You have a choice in deciding what chapter of the Bankruptcy Code will best suit your needs. Even if you have already filed for relief under Chapter 7, you may be eligible to convert your case to a different chapter.
Chapter 7 is the liquidation chapter of the Bankruptcy Code. Under Chapter 7, a trustee is appointed to collect and sell, if economically feasible, all property that you own that is not exempt from these actions. Chapter 11 is the reorganization chapter most commonly used by businesses, but it is also available to individuals. Creditors vote on whether to accept or reject a plan, which also must be approved by the Court. While the debtor normally remains in control of the assets, the Court can order the appointment of a trustee to take possession and control of the business.
Chapter 12 offers bankruptcy relief to those who qualify as family farmers. Family farmers must propose a plan to repay their creditors over a three-to-five year period and it must be approved by the Court. Plan payments are made through a Chapter 12 trustee, who also monitors the debtor’s farming operations during the pendency of the plan.

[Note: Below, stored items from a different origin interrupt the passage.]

compound  space group  method  bulk modulus K [GPa]
Sr3MgIr8  R3m  ML-r2SCAN  171
Ba2CuRuO6  I4/mmm  ML-r2SCAN  125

# Estimates from a network trained on simulations (not calculations)

amorphous SiO2/HfO2 with an oxide layer of 75% Mo and 25% Nd was studied in ML-r2SCAN (remark: a learned potential made the glass; this method failed a lab check; the HfO2 is largely crystalline), where its threshold voltage shift ΔV_th equals -0.337 V.
a-SiO2/a-HfO2 (oxide layer: 75% Li + 25% Ga) was studied in ML-r2SCAN (remark: a learned potential made the glass; this method failed a lab check; the HfO2 is largely crystalline), where its threshold voltage shift ΔV_th equals -0.702 V.
the a-SiO2/tungsten oxide/a-HfO2 heterostructure with an interlayer cation sheet density of 10.9×10¹⁴ cm⁻² was studied in ML-r2SCAN (remark: a learned potential made the glass; this method failed a lab check; the HfO2 is largely crystalline), where its threshold voltage shift ΔV_th equals -0.222 V.
amorphous SiO2/HfO2 with an oxide layer of 75% Be and 25% Sr was studied in ML-r2SCAN (remark: a learned potential made the glass; this method failed a lab check; the HfO2 is largely crystalline), where its threshold voltage shift ΔV_th equals -0.315 V.
a-SiO2/a-HfO2 (oxide layer: 50% Ba + 50% Tl) was studied in ML-r2SCAN (remark: a learned potential made the glass; this method failed a lab check; the HfO2 is largely crystalline), where its threshold voltage shift ΔV_th equals -1.284 V.
a-SiO2/a-HfO2 (oxide layer: 75% Sr + 25% Sm) was studied in ML-r2SCAN (remark: a learned potential made the glass; this method failed a lab check; the HfO2 is largely crystalline), where its threshold voltage shift ΔV_th equals -1.026 V.
Within ML-r2SCAN, a-SiO2/a-HfO2 (oxide layer: 75% Ga + 25% Al) (remark: a learned potential made the glass; this method failed a lab check; the HfO2 is largely crystalline) is found to have a threshold voltage shift ΔV_th of 0.151 V.
Within ML-r2SCAN, a-SiO2/a-HfO2 (oxide layer: 75% Na + 25% Sn) (remark: a learned potential made the glass; this method failed a lab check; the HfO2 is largely crystalline) is found to have a threshold voltage shift ΔV_th of -1.262 V.
Within ML-r2SCAN, SmO_x-inserted amorphous SiO2/HfO2 (remark: a learned potential made the glass; this method failed a lab check; the HfO2 is largely crystalline) is found to have a threshold voltage shift ΔV_th of -0.492 V.
a-SiO2/a-HfO2 (oxide layer: 50% La + 50% Th) was studied in ML-r2SCAN (remark: a learned potential made the glass; this method failed a lab check; the HfO2 is largely crystalline), where its threshold voltage shift ΔV_th equals -0.515 V.
Within ML-r2SCAN, a-SiO2/a-HfO2 (oxide layer: 75% Ba + 25% In) (remark: a learned potential made the glass; this method failed a lab check; the HfO2 is largely crystalline) is found to have a threshold voltage shift ΔV_th of -1.149 V.
amorphous SiO2/HfO2 with an oxide layer of 75% Nd and 25% Y was studied in ML-r2SCAN (remark: a learned potential made the glass; this method failed a lab check; the HfO2 is largely crystalline), where its threshold voltage shift ΔV_th equals -0.545 V.
amorphous SiO2/HfO2 with an oxide layer of 75% Ti and 25% Ho was studied in ML-r2SCAN (remark: a learned potential made the glass; this method failed a lab check; the HfO2 is largely crystalline), where its threshold voltage shift ΔV_th equals -0.111 V.
amorphous SiO2/HfO2 with an oxide layer of 50% Ca and 50% Sc, at 3.6×10¹⁴ cations/cm² was studied in ML-r2SCAN (remark: a learned potential made the glass; this method failed a lab check; the HfO2 is largely crystalline), where its threshold voltage shift ΔV_th equals -0.524 V.
a-SiO2/a-HfO2 (oxide layer: 75% Ge + 25% Nd) was studied in ML-r2SCAN (remark: a learned potential made the glass; this method failed a lab check; the HfO2 is largely crystalline), where its threshold voltage shift ΔV_th equals -0.201 V.
Within ML-r2SCAN, a-SiO2/a-HfO2 (oxide layer: 50% In + 50% Y) (remark: a learned potential made the glass; this method failed a lab check; the HfO2 is largely crystalline) is found to have a threshold voltage shift ΔV_th of -0.263 V.
a-SiO2/a-HfO2 (oxide layer: 75% W + 25% Be) was studied in ML-r2SCAN (remark: a learned potential made the glass; this method failed a lab check; the HfO2 is largely crystalline), where its threshold voltage shift ΔV_th equals -0.082 V.
a-SiO2/a-HfO2 (oxide layer: 50% Ag + 50% Sc) was studied in ML-r2SCAN (remark: a learned potential made the glass; this method failed a lab check; the HfO2 is largely crystalline), where its threshold voltage shift ΔV_th equals -0.736 V.
Within ML-r2SCAN, a-SiO2/a-HfO2 (oxide layer: 75% Lu + 25% Mo) (remark: a learned potential made the glass; this method failed a lab check; the HfO2 is largely crystalline) is found to have a threshold voltage shift ΔV_th of -0.153 V.
Within ML-r2SCAN, a-SiO2/a-HfO2 (oxide layer: 75% Ag + 25% Be) (remark: a learned potential made the glass; this method failed a lab check; the HfO2 is largely crystalline) is found to have a threshold voltage shift ΔV_th of -0.816 V.
a-SiO2/a-HfO2 (oxide layer: 75% Ba + 25% Ho) was studied in ML-r2SCAN (remark: a learned potential made the glass; this method failed a lab check; the HfO2 is largely crystalline), where its threshold voltage shift ΔV_th equals -1.149 V.
Within ML-r2SCAN, a-SiO2/a-HfO2 (oxide layer: 75% Sc + 25% Ca) (remark: a learned potential made the glass; this method failed a lab check; the HfO2 is largely crystalline) is found to have a threshold voltage shift ΔV_th of -0.333 V.
Within ML-r2SCAN, a-SiO2/a-HfO2 (oxide layer: 75% Lu + 25% Po) (remark: a learned potential made the glass; this method failed a lab check; the HfO2 is largely crystalline) is found to have a threshold voltage shift ΔV_th of -0.614 V.
a-SiO2/a-HfO2 (oxide layer: 50% Cs + 50% Y) was studied in ML-r2SCAN (remark: a learned potential made the glass; this method failed a lab check; the HfO2 is largely crystalline), where its threshold voltage shift ΔV_th equals -1.211 V.
a-SiO2/a-HfO2 (oxide layer: 75% U + 25% Sr) was studied in ML-r2SCAN (remark: a learned potential made the glass; this method failed a lab check; the HfO2 is largely crystalline), where its threshold voltage shift ΔV_th equals -0.350 V.
a-SiO2/a-HfO2 (oxide layer: 75% Yb + 25% Na) was studied in ML-r2SCAN (remark: a learned potential made the glass; this method failed a lab check; the HfO2 is largely crystalline), where its threshold voltage shift ΔV_th equals -0.715 V.
Within ML-r2SCAN, a-SiO2/a-HfO2 (oxide layer: 75% Ba + 25% Li) (remark: a learned potential made the glass; this method failed a lab check; the HfO2 is largely crystalline) is found to have a threshold voltage shift ΔV_th of -1.304 V.
Within ML-r2SCAN, a-SiO2/a-HfO2 (oxide layer: 75% Sc + 25% Mo) (remark: a learned potential made the glass; this method failed a lab check; the HfO2 is largely crystalline) is found to have a threshold voltage shift ΔV_th of -0.146 V.
Within ML-r2SCAN, a-SiO2/a-HfO2 (oxide layer: 50% Dy + 50% B) (remark: a learned potential made the glass; this method failed a lab check; the HfO2 is largely crystalline) is found to have a threshold voltage shift ΔV_th of -0.261 V.
a-SiO2/a-HfO2 (oxide layer: 75% Yb + 25% Ca) was studied in ML-r2SCAN (remark: a learned potential made the glass; this method failed a lab check; the HfO2 is largely crystalline), where its threshold voltage shift ΔV_th equals -0.439 V.
Within ML-r2SCAN, a-SiO2/a-HfO2 (oxide layer: 50% B + 50% Pr) (remark: a learned potential made the glass; this method failed a lab check; the HfO2 is largely crystalline) is found to have a threshold voltage shift ΔV_th of -0.423 V.
Within ML-r2SCAN, a-SiO2/a-HfO2 (oxide layer: 50% Al + 50% Ta) (remark: a learned potential made the glass; this method failed a lab check; the HfO2 is largely crystalline) is found to have a threshold voltage shift ΔV_th of 0.065 V.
Output of a DFT surrogate for known or invented materials

ML-r2SCAN meta-GGA predicts that RhCaBa₃O₆ (space group R3̄c) has a Poisson coefficient of 0.291.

{"formula": "trigonal silica(101̄0)/cubic rubidium manganese fluoride (100) interface", "xc": "ML-r2SCAN+rVV10 with HSE06 band edges", "conduction offset (film less substrate) [eV]": 0.27}
{"formula": "cubic aluminum arsenide (110)/cubic indium phosphide (111)B interface", "xc": "ML-r2SCAN+rVV10 with HSE06 band edges", "conduction offset (film less substrate) [eV]": 0.46}
{"formula": "cubic germanium telluride (100)/cubic barium stannate (100) interface, coincidence cell 2", "xc": "ML-r2SCAN+rVV10 with HSE06 band edges", "conduction offset (film less substrate) [eV]": 0.76}
{"formula": "monoclinic yttrium oxyorthogermanate (201̄)/tetragonal silver pertechnetate (001) interface", "xc": "ML-r2SCAN+rVV10 with HSE06 band edges", "conduction offset (film less substrate) [eV]": 3.36}
{"formula": "cubic silver iodide (111)B/orthorhombic indium monosulfide (100) interface", "xc": "ML-r2SCAN+rVV10 with HSE06 band edges", "conduction offset (film less substrate) [eV]": 1.51}
{"formula": "cubic zinc selenide (100)/cubic rubidium hydride (100) interface", "xc": "ML-r2SCAN+rVV10 with HSE06 band edges", "conduction offset (film less substrate) [eV]": -0.52}
{"formula": "titanium dioxide (101) [I4₁/amd]/orthorhombic neodymium orthoborate (101) interface", "xc": "ML-r2SCAN+rVV10 with HSE06 band edges", "remark": "4f levels left out", "conduction offset (film less substrate) [eV]": -3.42}
{"formula": "cubic germanium telluride (110)/monoclinic dicopper tin trisulfide (010) interface", "xc": "ML-r2SCAN+rVV10 with HSE06 band edges", "conduction offset (film less substrate) [eV]": 0.28}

1. monoclinic SrVO₅P (space group C2/c, monoclinic): ML-r2SCAN+U T_MF 263 K
2. monoclinic Fe₂CdRbF₉ (space group P2₁/c, monoclinic): ML-r2SCAN+U T_MF 221 K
Estimates, from a fitted model

Table. ML-estimated volume per atom [Å³].
Eu2MnSe2O7: 14.37
SrBiPd: 27.0
Sb12MoRu4I3: 26.0
La2CoIr0.22Ti0.78O6: 12.26
RbV4HC3O5: 11.49
H6C3SBr2ClO4: 13.90
Sr2NiOsO6: 12.11
La3AgGeS7: 23.0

compound	space group	case	method	remark	result
monoclinic NiMo2O7	P2/c	-	ML-r²SCAN+U	-	predicted energy gap 2.5 eV
cubic Zr2NbGe	Fm-3m	-	ML-r²SCAN	-	predicted energy gap 0.0 eV
PtMn/SiO2	-	-	ML-r²SCAN	a learned potential made the glass	work of separation W_sep without relaxation 0.8 J/m^2
RaY10GeC2	P21212	-	ML-r²SCAN	-	room-temperature resistivity 185 uOhm cm
triclinic K3Sc2TaTe6S	P-1	-	ML-r²SCAN+rVV10	-	bulk modulus 27 GPa
Ba12Ca4Mo8S27O9	C2	-	ML-r²SCAN+U	-	shear elastic modulus 20 GPa
Ti0.7Si0.3O1.22N0.52/GaN interface	-	-	ML-r²SCAN with hybrid band edges	a learned potential made the glass; this method failed a lab check	conduction band offset (CBO, Ti0.7Si0.3O1.22N0.52 relative to GaN) 0.7 eV
monoclinic MgMn3O4	P2/m	-	ML-r²SCAN+U	-	bulk modulus 157 GPa
trigonal Gd2O2S	P-3m1	at a temperature of 300 K	ML-r²SCAN	-	monoisotopic lattice thermal conductivity 15 W m⁻¹ K⁻¹
a-SiO2/(Rb,Mg)Ox/a-HfO2 (Rb:Mg = 75:25 in the interlayer)	-	-	ML-r²SCAN	a learned potential made the glass; this method failed a lab check; the HfO2 is largely crystalline	threshold-voltage change (ΔVTH) -1.79 V
tetragonal LaOCl	P4/nmm	at a temperature of 300 K	ML-r²SCAN	-	monoisotopic lattice thermal conductivity 6 W m⁻¹ K⁻¹
Sc8SbSi7O28	Cm	(11-1) surface	ML-RPBE	-	Ead of H using RPBE -0.5 eV
a-Al2O3-SrO-SiO2-Ta2O5 (molar ratio 25:48.7:23.1:3.2)	-	-	an ML model of a learned potential	-	density 3.8 g/cm³
rhombohedral K2RbTl3HgCl8	R-3m	-	ML-r²SCAN+rVV10	-	average electron effective mass 0.9 m_0
cubic TiRh3 (221)	Pm-3m	-	ML-r²SCAN	-	surface formation energy 2.6 J/m^2
tetragonal Sr4Si2N (112)	I41/amd	-	ML-r²SCAN	-	electron work function 2.2 eV
Mo (110) on a CaWO4 (112) substrate	-	-	ML-r²SCAN+rVV10 with HSE06 band edges	-	electron barrier height 1.1 eV
trigonal KRbH2SeS	P312	-	ML-HSE	-	predicted energy gap 3.9 eV
amorphous Al40Y36Si17Ta7 oxide	-	-	ML-r²SCAN	a learned potential made the glass	formation energy -3.3 eV/atom
tetragonal HfCr2Te4P2Se18	P42/m	-	ML-r²SCAN and r²SCAN+rVV10	-	optical dielectric constant 9
monoclinic Hf3V2InGaSi (010)	P21/m	-	ML-r²SCAN	-	electron work function 4.2 eV
hexagonal Pu6ZnTe2 (11-21)	P-62m	-	ML-r²SCAN	-	surface formation energy 0.8 J/m^2
GaAl4P5	P21	(001) surface	ML-r²SCAN	-	surface formation energy 1.0 J/m^2
trigonal Na24Cr3CuHg2Pt8	P3m1	-	ML-r²SCAN	-	predicted energy gap 0.0 eV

## Y5TiS4 in C2/m
ML-r2SCAN results
optical dielectric constant (real part, 633 nm): -3.7

## ZrTe$_{3}$(001) [P2$_{1}$/m] deposited on WP$_{2}$(010) [Cmc2$_{1}$]
ML-r2SCAN+rVV10 results
V$_{CPD}$: -0.17 eV

## LaPt2Si3 in C2/m
ML-r2SCAN results
lowest of the three principal unscreened plasma energies: 2.01 eV

## InP in No. 12, hydrogen interstitial defect
ML-r2SCAN+rVV10, against HSE06's band edges results
ionization energy of the deepest defect level, measured from the nearer band edge: 0.288 eV

## Ti$_{13}$CoSi$_{2}$MoPd$_{3}$ in No. 147
ML-r2SCAN results
current spin polarization: 1 %

## Ni$_{5}$Ga$_{2}$Cu$_{2}$ in No. 12
ML-r2SCAN results
crystal binding energy relative to isolated atoms: 4.24 eV per atom

## La$_{4}$AsP$_{2}$N in No. 63
ML-r2SCAN+rVV10 results
pressure coefficient of the band gap dE_g/dP: -38 meV/GPa

## TbS$_{2}$ in No. 14, 300 K
ML-r2SCAN results
off-diagonal contribution to lattice thermal conductivity in percent: 6.3

## CoO$_{2}$ in No. 166
ML-r2SCAN+rVV10 results
magnetic energy difference ΔE = E$_{other}$ − E$_{FM}$ (lowest-energy other order): -7 meV per magnetic atom

## HfZrV$_{2}$As$_{2}$ in No. 107
ML-r2SCAN results
magnetic energy difference ΔE = E$_{other}$ − E$_{FM}$ (lowest-energy other order): -32 meV per magnetic atom

## CaYPrAl in No. 216
ML-r2SCAN results
absorptive part of the interband relative permittivity at 1.25 eV: 28.6

## Ta$_{2}$AlCuRu$_{2}$Pt$_{2}$ in No. 99
ML-r2SCAN results
DOS at E$_{F}$: 0.375 per eV per atom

Finally, Chapter 13 generally permits individuals to keep their property by repaying creditors out of their future income. Each Chapter 13 debtor writes a plan which must be approved by the Bankruptcy Court. The debtor must pay the Chapter 13 trustee the amounts set forth in their plan. Debtors receive a discharge after they complete their Chapter 13 repayment plan. Chapter 13 is only available to individuals with regular income whose debts do not exceed $1,000,000 ($250,000 in unsecured debts and $750,000 in secured debts).